On the issue of substantial compliance with the Electoral Act, Agbakoba observed that in the history of presidential petitions in Nigeria “not a single election has been overturned,” adding that the closest was when the Supreme Court split four to three in a petition by President Muhammadu Buhari in 2007.
He further pointed out that one of the Supreme Court justices on the panel had made a very profound statement when he held that, “looking at the legal framework of Nigeria’s electoral law and the number of witnesses required to be called, I doubt if any presidential candidate can ever win a petition because the bulk of evidence and the burden required to satisfy the court that you were the person who should have been declared the lawful winner is so heavy and the time frame in my view is insufficient.”
The senior lawyer explained that the above reason was why the Muhammad Uwais panel which he claimed he was a member, recommended that INEC must be impartial.
“The big problem is INEC’s culpability,” he said, adding that being a defendant, adding would do everything to protect the outcome of the election it conducted.
“So in the petitions that have been filed the key defendant were INEC not Tinubu or anybody else. The duty of INEC is to say here are the documents and INEC withdraws but INEC is actually an active defendant and INEC would obviously want to show that the elections were conducted in accordance with the Constitution and the Electoral Act. That is the problem.
“Had the Uwais recommendations been legislated we won’t be in this problem. But it is in the interest of those who won elections not to have it passed, the politicians; so, they have sat on it at the National Assembly.

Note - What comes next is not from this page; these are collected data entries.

Computed values

compound & symmetry & system & functional & result \\
\hline
GaAl$_{7}$N$_{8}$ & Cm & As incorporated on the N sublattice ($\mathrm{As_{N}}$), ordered alloy, Wyckoff position 2a, neighbors: 3 Al + 1 Ga, mean distance 1.91 Å & DD-RSH-CAM & d$_{NN}$(As–N) at q = +6 1.86 Å; magnitude of the As displacement from its lattice site for defect charge +6 1.51 Å; d$_{NN}$(As–Al) at q = +1 2.26 Å; magnitude of the As displacement from its lattice site for defect charge +1 0.02 Å; d$_{NN}$(As–Al) at q = 0 2.24 Å; magnitude of the As displacement from its lattice site for defect charge 0 0.05 Å \\
ScAl$_{7}$N$_{8}$ & Cm & As incorporated on the N sublattice ($\mathrm{As_{N}}$), chemically ordered alloy, 2a site, 4 Al neighbors, mean bond length 1.94 Å & DFT-HSE06 & d$_{NN}$(As–N) at q = +6 1.84 Å; magnitude of the As displacement from its lattice site for defect charge +6 1.46 Å; d$_{NN}$(As–Al) at q = +2 2.35 Å; magnitude of the As displacement from its lattice site for defect charge +2 0.16 Å; d$_{NN}$(As–Al) at q = +1 2.31 Å; magnitude of the As displacement from its lattice site for defect charge +1 0.09 Å \\
h-BN & P63/mmc & As on B's site & DFT-HSE06 & d$_{NN}$(As–N) at q = +2 1.71 Å; magnitude of the As displacement from its lattice site for defect charge +2 0.84 Å; d$_{NN}$(As–N) at q = +1 1.74 Å; magnitude of the As displacement from its lattice site for defect charge +1 0.72 Å; d$_{NN}$(As–N) at q = 0 1.81 Å; magnitude of the As displacement from its lattice site for defect charge 0 0.74 Å \\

Crystal, System, Theory, Remark, Quadrupole coupling C_Q of ⁷¹Ga [MHz]
glassy InGaZnO4, "Ga atom (bonded to 4 O at 1.81 to 1.91 Å), defect-free, quenched sample 3", r2SCAN with semicore states, such values missed their lab check; a learned potential made the glass, 22.7
amorphous InGaO_x (In/Ga = 1/1), "Ga atom (bonded to 5 O; 3.61 Å from the defect) at interstitial H (charge -1; as H on metal; nearest metals Ga at 1.7 Å, In at 2.0 Å, Ga at 3.3 Å, In at 3.3 Å and In at 3.4 Å)", HSE06 on r2SCAN geometries, such values missed their lab check; a learned potential made the glass; usually not the lowest form at this charge, 21.6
Computed values

| Formula | Space group | Case | Functional | Density of states within about 0.4 eV of the Fermi energy [states/eV per atom] |
|---|---|---|---|---|
| Ge1 Ni1 Sr2 | R3m | Zn at the Ge position, substituted fraction x = 1/7 | BLYP | 0.769 |
| Al1 Cu4 Ti2 W1 | P21/m | - | HSE06 | 0.415 |
| B2 IrAl | Pm-3m | - | r2SCAN+rVV10 | 0.312 |
| In3 O2 Sr7 | P2/m | Zn at the In position (next to 2 In and 10 Sr), substituted fraction x = 1/6 | GGA-PBEsol | 0.503 |
| Sr2Zn5Sn3 | P4mm | - | GGA-PBEsol | 0.279 |
| Al2 C4 Nb1 Ti5 | P3m1 | - | MS0 | 0.310 |
| ordered Hf0.125Zr0.875N | P-6m2 | S at the N position (site 1 of 4), 12.5% S doping | MGGAC | 0.304 |
| ZrSi2 | C2/c | - | r²SCAN | 0.254 |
Calculated properties

## AlCu3 in No. 25
PET-OMat-S (machine-learned potential) results
ΔEf: -0.2 eV atom⁻¹
measured: AlCu3 (phase not stated): formation enthalpy = -16.8 kcal/mol, or -0.182 eV/atom (298 K)

## AgCuN in P-6m2
DFT-PBEsol results
ΔEf: 0.6 eV atom⁻¹

## RhCo in No. 221
WC results
remark: doubtful: it includes the strain energy of another functional's geometry
ΔEf: 0.2 eV atom⁻¹

## GeVCSn in No. 115
PET-OMat-S (machine-learned potential) results
ΔEf: 0.6 eV atom⁻¹

## ScSbSeTe2 in No. 11
SCAN results
remark: doubtful: it includes the strain energy of another functional's geometry
ΔEf: -0.9 eV atom⁻¹

## Cr3Si4As2 in No. 21
DFT-PBEsol results
ΔEf: -0.1 eV atom⁻¹

## Zr4C3N in No. 221
SevenNet-0 (machine-learned potential) results
ΔEf: -1.1 eV atom⁻¹

## CaCo2O4 in No. 63
DFT-r2SCAN results
ΔEf: -1.8 eV atom⁻¹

compound	symmetry	system	theory	remark	energy difference ΔE with respect to the unstrained lattice [meV atom⁻¹]	shear stress [GPa]
In3AlS6	Cm, #8	+3.6% shear strain between [100] and [010]	LDA	doubtful: the cells may differ in a second way, such as a distortion that only some of them made, so their differences needn't come from the stated change	1.314	0.939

Computed values

1. CoNi4 (C2/m), (001) slab, d_slab = 5.2 Å: DFT-PBEsol E_vac − E_F 4.69 eV
2. TiMoC (P3m1), (11-20) surface, 7.5 Å film: DFT-PBE E_vac − E_F 3.53 eV
3. CsSrBr2Cl (Pm): PET-MAD-S 1.6 (machine-learned potential) ΔE_f -2.48 eV atom⁻¹
4. Ga2Al2N3P (P3m1), neutral Li interstitial, 32-atom cell: PBE+D3(BJ) density of states within about 0.4 eV of the Fermi energy 0.111 states/eV per atom
5. InGaS3 (R3c), (11-20) surface, 12.7 Å film: WC (remark: doubtful: the cells may differ in a second way, such as a distortion that only some of them made, so their differences needn't come from the stated change) valence band maximum below the vacuum level 6.61 eV
6. zinc-blende GaN (F-43m), neutral Ga vacancy, 32-atom cell, N-rich: PET-OMat-S (machine-learned potential) formation energy E_f 6.20 eV
7. PtAu (P4/mmm): EAM (force field) cell volume per atom 17.0 Å³ per atom
8. Fe4Pt4Ni3Pd (P1): DFT-r2SCAN (remark: doubtful: it includes the strain energy of another functional's geometry) ΔE_f -0.20 eV atom⁻¹
9. ordered Hf0.5Zr0.5N (P4/nmm), C_{N} (next to 5 Hf and 1 Zr), sublattice concentration 1/16: DFT-PBEsol substitution energy E_sub 1.51 eV
10. Si2GeSn (R3m), (11-20) surface, 4.1 Å film, hydrogen-capped: DFT-HSE06 calculated minimum vertical band gap 2.774 eV
11. WSTe (Pm): PBE+D3(BJ) mean spacing of neighbouring layers 6.567 Å
12. TaNbAsP (Imm2), (010) surface, 3.4 Å film: DFT-PBEsol valence band maximum below the vacuum level 4.97 eV
13. Pb3O4 (P42/mbc), neutral V_{O} (site 2 of 2), O-rich limit, 28-atom supercell: PW91 formation energy E_f 1.72 eV
14. TaMoSe4 (P-6m2), neutral Se vacancy (next to 3 Ta), 24-atom cell, from the pure elements: DFT (LDA) (remark: doubtful: it includes the strain energy of another functional's geometry) formation energy E_f 2.94 eV
15. W2MoCrN4 (P3m1), neutral Cr_{Mo}, 32-atom supercell: DFT-PBE (remark: doubtful) average outward displacement of the defect's nearest neighbors -0.026 Å, largest host-atom relaxation distance 0.053 Å
16. Ag5Al (P2/m): DFT-PBE ΔE_f -0.04 eV atom⁻¹
17. Fe2SSe (P4mm): PBE+D3(BJ) (remark: doubtful) lowest zone-center optical phonon frequency (negative if imaginary) 189.7 cm-1
18. PrNi2B2C (I4/mmm), (100) surface, 7.2 Å film: DFT-PBEsol E_vac − E_F 3.93 eV
19. ordered Sn0.75Si0.25 (I-42d): DFT-PBEsol ΔE_f 0.11 eV atom⁻¹
20. Fe3Ge (Pm-3m), (111) slab, d_slab = 8.4 Å: DFT-PBE net magnetic moment μ 1.68 μB/atom
21. ordered Al0.75Ga0.25N (P-43m): DFT-PBEsol E_mix (ref. GaN and AlN, both F-43m) 0.522 meV atom⁻¹
22. IrCu6Al (R-3m): SCAN density of states within about 0.4 eV of the Fermi energy 0.476 states/eV per atom
23. CoRuAl2 (Fm-3m), neutral Al_{Co}, 32-atom supercell: DFT-PBEsol density of states within about 0.4 eV of the Fermi energy 0.329 states/eV per atom
24. TlAlPAs (P3m1): PBE+D3 calculated band-gap energy 0.00 eV
25. C15 CaPt2 (Fd-3m): DFT-PBE density of states within about 0.4 eV of the Fermi energy 0.604 states/eV per atom
26. L10 FePt, (110) slab, d_slab = 7.6 Å: EAM (force field) γ_surf 2.68 J m-2
27. YScN2 (P4/mmm), (110) surface, 4.7 Å film: DFT-HSE06 valence band maximum below the vacuum level 3.34 eV
28. niningerite (MgS): DFT (LDA) calculated band-gap energy 2.56 eV
29. 10H-PbI2 (P3m1), 2D slab, 2L: r2SCAN+rVV10 electron affinity 3.78 eV
30. Y3AlO6 (Cm), (010) slab, d_slab = 5.2 Å: DFT-PBEsol mean nearest-neighbor separation 1.961 Å, film thickness (nucleus to nucleus) 4.821 Å, minimum interatomic distance 1.721 Å
31. AlCu (R-3m), (10-10) slab, d_slab = 5.6 Å: EAM (force field) γ_surf 1.40 J m-2
32. SnSi3Ge2N8 (Pm): DFT-PBEsol E_mix (ref. Si2GeN4 and Sn2GeN4, both P21/m) 64.98 meV atom⁻¹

Calculations on tungsten in Im3̄m ((100) equi-biaxial tensile straining with free Poisson relaxation perpendicular to the plane) with r²SCAN yield a relative volume change at 0.8% biaxial strain of 1.0 %, a relative volume change at 2% biaxial strain of 2.6 %, a relative volume change at 4% biaxial strain of 5.3 %, a relative volume change at 6% biaxial strain of 7.9 %, a relative volume change at 8% biaxial strain of 10.2 % and a relative volume change at 9% biaxial strain of 11.1 %.
Calculations on H replacing N in wurtzite gallium nitride (1×10²⁰ cm⁻³ neutral defects, hydrogen relaxed off-site into a vacancy–interstitial-like configuration, averaged over crystal directions) with PBEsol (partly with r²SCAN force constants) + T-matrix and Boltzmann transport (remark: the same calculation in r2SCAN missed its lab check; from a small supercell, whose images affect the defect strongly) yield a reduction in lattice thermal conductivity at 300 K of 65 % and a thermal resistivity increment ΔW (300 K) of 8.2 m K/kW.
With transition-state theory with Eckart tunneling on PW6B95-D3(BJ)//ωB97X-D3(BJ), we obtain for the vapor-phase conversion of Rh(CH₂CHCH₂)₃ and AlH₃ into RhH(CH₂CHCH₂)₂ and AlH₂(CH₂CHCH₂) by exchange of ligands (remark: not checked against measurements; one step's saddle wasn't found in DFT; overstated, as the saddle lies below the reactants; the pair may be trapped as a complex) a log10 k at 100 °C (high-pressure limit, k in cm³ molecule⁻¹ s⁻¹) of -11.8, a log10 k at 200 °C (high-pressure limit, k in cm³ molecule⁻¹ s⁻¹) of -12.2, a log10 k at 300 °C (high-pressure limit, k in cm³ molecule⁻¹ s⁻¹) of -12.5 and a log10 k at 400 °C (high-pressure limit, k in cm³ molecule⁻¹ s⁻¹) of -12.7.
With r²SCAN+rVV10, we obtain for NH/hydroxylated m-HfO₂(1̄11), OH density 2.3 nm⁻² terminal and 2.3 nm⁻² bridging (undissociated, 0.76 molecules/nm²) (remark: not checked against measurements) an adsorption energy (negative if bound) of -2.07 eV.
Calculations on one Cl2 molecule in compacted amorphous SiO₂ (at the migration bottleneck of one glass model, inside a ring with 9 Si and 9 O members, centred 1.81 Å from the nearest atom before gas insertion, tightest contact 2.54 Å from guest Cl to host O) with r²SCAN+rVV10 (remark: the glass is a bond-switching model; for the intact gas, which may also react with the glass) yield a diffusion jump length λ of 2.2 Å, a largest shift in position of a glass atom from before to after the hop of 1.0 Å, a migration energy E_m for that individual jump from its shallower side, computed with coarser settings of 0.42 eV and an activation energy for that single hop out of the deeper well (coarser computational settings) of 1.70 eV.
Calculations on Al substituting for Si at the (211) twin boundary in C11b MoSi₂ (most compressed Si substitutional site, solute coverage 1/0.85 nm⁻²) with r²SCAN (remark: not checked against measurements) yield a segregation energy relative to a substitutional site in bulk MoSi₂ (negative = favorable segregation) of 0.23 eV.
Calculations on an O atom (bonded to 1 In, 1 Ga and 1 Zn; to 1 In, 1 Ga and 2 Zn without the defect; 2.83 Å from the defect) at an O vacancy (charge +2; the missing O was bonded to 3 In and 1 Zn; nearest metals In at 2.2 Å, In at 2.4 Å, Zn at 2.5 Å, In at 2.5 Å and Zn at 3.1 Å) in amorphous InGaZnO4 with r²SCAN (remark: such values missed their lab check; a learned potential made the glass) yield a nuclear quadrupole coupling constant C_Q of ¹⁷O of 4.65 MHz and an electric field gradient asymmetry parameter of 0.27.
With ωB97M-V//ωB97X-D3(BJ), we obtain for the dissociative (e,2e) reaction of gas-phase ReH₂ leading to neutral ReH and the H⁺ ion (remark: not checked against measurements; a ground state's spin is unsure) a thermodynamic energy threshold E_thr at 0 K of 15.94 eV.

Simulation summary

1. SrCoSi (P4/nmm, #129): DFT-LDA electronic DOS in a window of about ±0.2 eV centered on the Fermi energy 0.571 states/eV per atom
2. Mg3ZrPd4 (P4/mmm, #123): mBEEF electronic DOS in a window of about ±0.2 eV centered on the Fermi energy 0.452 states/eV per atom
3. Ca4Pt (Pm-3m), on the lattice of Ca4Ni: HISS electronic DOS in a window of about ±0.2 eV centered on the Fermi energy 0.505 states/eV per atom
4. TiWRuAl3 (Amm2, #38): HSE06 hybrid DFT electronic DOS in a window of about ±0.2 eV centered on the Fermi energy 0.252 states/eV per atom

First-principles data

Formula  Symmetry  System  Method  Remark  Result
CuBiBr2I2  P2/m, No. 10  pressure: 4.5 GPa  r2SCAN+rVV10  doubtful  hole mass (harmonic mean over directions) 0.801 m_e
HfNiSi  F-43m, No. 216  +3% equibiaxial strain in (001), other strain components zero  PBE  -  hole mass (harmonic mean over directions) 0.540 m_e; energy relative to the unstrained cell 29.13 meV/atom; mean in-plane stress, positive in tension 9.118 GPa
GaAlPSb  P3m1  -  r²SCAN  -  hole mass (harmonic mean over directions) 0.190 m_e
SnSi7Ge8  Cm, No. 8  -  PBE  -  hole mass (harmonic mean over directions) 0.115 m_e
InHgAsS3  Cc, No. 9  +1.5% equibiaxial strain in (001), other strain components zero  PBE  -  hole mass (harmonic mean over directions) 0.656 m_e; energy relative to the unstrained cell 1.237 meV/atom; mean in-plane stress, positive in tension 0.580 GPa
Ge5SiN8  Pm, No. 6  -  PBE  doubtful  hole mass (harmonic mean over directions) 8.594 m_e
PbSrHfSnO6  Pmmm, No. 47  pressure: 6 GPa  SCAN  doubtful  hole mass (harmonic mean over directions) 0.615 m_e
YSc2InN4  I-4m2, No. 119  -  PBEsol  -  hole mass (harmonic mean over directions) 0.399 m_e; shear modulus (Hill average) 125.8 GPa; Young's modulus (Hill average) 308.6 GPa; elastic constant C11 337.7 GPa; elastic constant C12 109.8 GPa
Hf2ZrTiO8  Pmm2, No. 25  pressure: 4.5 GPa  PBEsol  -  hole mass (harmonic mean over directions) 1.592 m_e
KNa5S6  Amm2, No. 38  -  LDA  -  hole mass (harmonic mean over directions) 1.028 m_e
Cu2ZnTiSe4  I-42m, No. 121  -  r²SCAN  -  hole mass (harmonic mean over directions) 1.568 m_e
NaKNb2O6  R3, No. 146  -  PBEsol  doubtful  hole mass (harmonic mean over directions) 1.645 m_e
LuScSi2O7  C2  +3% biaxial strain in the (001) plane, other dimensions held  vdW-DF-cx  doubtful  hole mass (harmonic mean over directions) 2.181 m_e
h-BN  -  +1% (0001) biaxial strain  LDA  doubtful  hole mass (harmonic mean over directions) 0.928 m_e
cubic SrZrO3  Pm-3m, No. 221  -  PBE  doubtful  hole mass (harmonic mean over directions) 1.296 m_e
InSe  -  two-dimensional (2D) nanosheet, isotropic in-plane strain of +1.2%  PBE  doubtful  hole mass (harmonic mean over directions) 3.211 m_e
SrCa3Zn2N4  Amm2  +1.5% biaxial strain in the (001) plane  LDA  -  hole mass (harmonic mean over directions) 0.761 m_e
Sc3Al2N5  C2/m  -3% biaxial strain in the (100) plane  PBEsol  doubtful: the gap is so narrow that the bands may be inverted  hole mass (harmonic mean over directions) 0.411 m_e
YHfNO2  Pmma, No. 51  -  PBEsol  -  hole mass (harmonic mean over directions) 0.489 m_e
SI2  P4_2/mnm, No. 136  using the SeI2 cell parameters  rev-vdW-DF2  -  hole mass (harmonic mean over directions) 1.655 m_e; shear modulus (Hill average) 3.55 GPa; Young's modulus (Hill average) 9.09 GPa; elastic constant C11 6.81 GPa; elastic constant C12 5.34 GPa
cubic SrTiO3  -  pressure: 7.5 GPa  PBEsol  doubtful  hole mass (harmonic mean over directions) 1.078 m_e
Ba3SrTe4  Pm-3m  +2% uniaxial strain along [110]  PBE  -  hole mass (harmonic mean over directions) 0.368 m_e
HfSiC2  P6_3mc, No. 186  -  PBEsol  -  hole mass (harmonic mean over directions) 0.376 m_e; shear modulus (Hill average) 56.36 GPa; Young's modulus (Hill average) 152.6 GPa; elastic constant C11 291.3 GPa; elastic constant C12 101.4 GPa
Sn2SSe3  P-3m1  +1% biaxial strain in the (0001) plane, other dimensions held  PBE+D3(BJ)  -  hole mass (harmonic mean over directions) 0.603 m_e; energy relative to the unstrained cell 2.010 meV/atom; mean in-plane stress, positive in tension 1.312 GPa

PET-OMAD-S (machine-learned potential) predicts that 1:2 ordered perovskite Ta2MgBa3O9 (under an applied pressure of 9 GPa) has an atomic volume of 12.8 A^3/atom. Experimentally, Ta2MgBa3O9 (P-3m1) at ambient pressure has a volume of 13.65 Å³/atom (diffraction). HSE06 hybrid DFT gives Ta2Lu3N5O2 (space group I4/mmm) a calculated band gap of 1.24 eV. HSE06+D3 predicts that C7H6As2 (space group P21) has a calculated smallest valence-to-conduction band gap at the same k-point of 2.648 eV. DFT (PBEsol) predicts that InCuS2 (space group Aem2) (remark: doubtful: it relaxed to a cell whose proportions differ from the given one's by over 8%) has an atomic volume of 20.8 A^3/atom. Measurements on InCuS2 (I-42d) find a volume of 21.20 Å³/atom (diffraction).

Computed values

r2SCAN+rVV10, with independent particles predicts that Pt$_2$InBi (P-6m2) has a thin-film extinction coefficient (k) at λ = 193 nm of 1.89 and a 193 nm refractive index (RI) of the film of 1.31.
hybrid DFT (HSE06) gives hollandite KV$_4$O$_8$ an E$_f$ of -2.6 eV atom⁻¹.
GW (G₀W₀@r2SCAN) gives CaAl$_2$O$_4$ (P2$_1$/m) a calculated band gap E$_g$ of 7.8 eV.
r2SCAN+rVV10 gives CdInTeI (R3m) an E$_f$ of -0.4 eV atom⁻¹.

Calculated properties

- FrBr2 [C2/m]: PBEsol (remark: without LO-TO splitting) highest optical phonon frequency at Γ 220 1/cm
- Na2AgAuF4 [Pm]: PBEsol V/N 13.8 Å^3/atom
- Cs4AgAuPAs [Cm]: PET-MAD-S 1.6 (machine-learned potential) bulk elastic modulus 18 GPa
- Ru2CdAl3 [Cmmm]: LDA V/N 14.1 Å^3/atom
- CaRuO4 [I41/a]: HSE06 softest optical mode frequency at q = 0 (negative if unstable) 89.80 1/cm
- NbRh [P4/mmm], +1.6% biaxial strain in the (100) plane: LDA N(E) within ~0.2 eV of EF 0.824 states/eV per atom, average band velocity magnitude at EF 6.174 10⁵ m/s, strain-induced change in total energy 10.32 meV atom⁻¹, average in-plane stress (σxx + σyy)/2 (tensile > 0) 7.103 GPa
- TiAlH6 [R-3]: HSE06 (remark: doubtful: a missing or small moment may come from starting with too little spin, or none) softest optical mode frequency at q = 0 (negative if unstable) -358.3 1/cm
- Na2TlNbO4 [I-42m], -3% biaxial strain in the (001) plane: PBEsol0 calculated energy gap 5.03 eV
- Zn2Ge [Fm-3m]: WC bulk elastic modulus 72 GPa
- In7As5Sb2 [I-4m2]: vdW-DF3-opt1 (remark: doubtful: it includes the strain energy of another functional's geometry) formation energy from the elements -0.14 eV/atom
- LaCu4In2 [I4/mmm]: PBEsol V/N 17.3 Å^3/atom
- RbBe4As3 [P4/mmm], on the lattice of KBe4As3: HSE06 calculated minimum direct band gap 1.441 eV
- Rb2MnI4 [I4/mmm], -0.75% biaxial strain in the (001) plane: optB86b-vdW+U net magnetic moment μ 0.00 Bohr magnetons per atom
- Sr2MgZn [P4/mmm]: HISS bulk elastic modulus 21 GPa
- TiPd7 [Fm-3m], +3% biaxial strain in the (001) plane: GFN1-xTB (tight binding) softest optical mode frequency at q = 0 (negative if unstable) 26.84 1/cm
- HfPtSi [Imm2]: r2SCAN N(E) within ~0.2 eV of EF 0.494 states/eV per atom, relative total energy (F-43m phase taken as zero) 18.82 meV atom⁻¹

{"formula": "Co1 Ni4 Pt1", "sg": "P2/m", "xc": "HSE06", "remark": "doubtful: it relaxed to a cell whose proportions differ from the given one's by over 8%", "near-Fermi-level density of states (DOS, window half-width ≈ 0.4 eV) [states/eV per atom]": 0.343, "spin polarization P close to the Fermi level [%]": -40.93, "highest spin moment of any atom [Bohr magnetons]": 2.356}
{"formula": "SnPbTi2O6", "sg": "P4mm", "xc": "HSE06", "volume [Å3/atom]": 14}
{"formula": "Ge3 N8 Zr3", "sg": "R-3m", "xc": "r2SCANh", "calculated electronic band gap [eV]": 2.2}
{"formula": "Br1 Cs1 F2", "sg": "C2/m", "xc": "PBEsol+D3", "ω_max(Γ) of the simulation cell [cm-1]": 457.6}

crystal	space group	method	result
ZnAg₂SiTe₄	I-42m, no. 121	r2SCAN meta-GGA	hole mass (harmonic mean over directions) 0.187 m_e
PdNiCu₄	P4/mmm, no. 123	HSE06 hybrid DFT	lowest optical phonon at the zone centre (negative if imaginary) 95.82 cm⁻¹
BaRhZn₂	R-3m, no. 166	HSE06 hybrid DFT	lowest optical phonon at the zone centre (negative if imaginary) 46.49 cm⁻¹
FeTaO4	I-4m2	PET-OMat-S (machine-learned potential)	volume 12.8 Å³ per atom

(0 1 0)-oriented Ga2AsN surface [Cm], 5.3 Å thick layer by DFT-PBEsol -> calculated minimum direct band gap 1.355 eV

Besides Agbakoba accused the National Assembly of insincerity in the passage of the Electoral Act, claiming that “the National Assembly told us a lie. Even I was caught up with the misrepresentation the National Assembly made. I thought that the representation of the National Assembly in respect of electronic voting has consequences; it has no consequence.
“So, if you didn’t use BVAS and so what; the electoral framework allows two parallel processes – manual and electronic; so, I could hear INEC say well, okay it failed and so what?
“It failed, but, don’t forget we are doing manual collation and that manual collation is exactly what you scanned into the BVAS; so, what are we talking about? What is the difference between the manual scan and the electronic scan? Those are going to be the challenging issues that INEC will present.
“And INEC in my view will present it strongly because they see themselves as having a duty to defend the election we conducted but if that burden was not on them then they will tell the truth.
“But I don’t know in any petition from 1999 that INEC has not absolutely been dishonest; that is the problem. I have seen in past petitions where INEC and the respondents are working together; so, how can you win; how are you going to win?
“INEC ought to be a neutral body; the court would summon INEC to say ‘yes you conducted this election; so tell us what happened,’ because INEC is not a party; so, INEC would then bring everything. There would be no burden to defend with their sweat and blood; no burden to lie and the court can see it from a neutral witness. But if INEC is a party it changes the picture, that is the problem,” Agbakoba explained.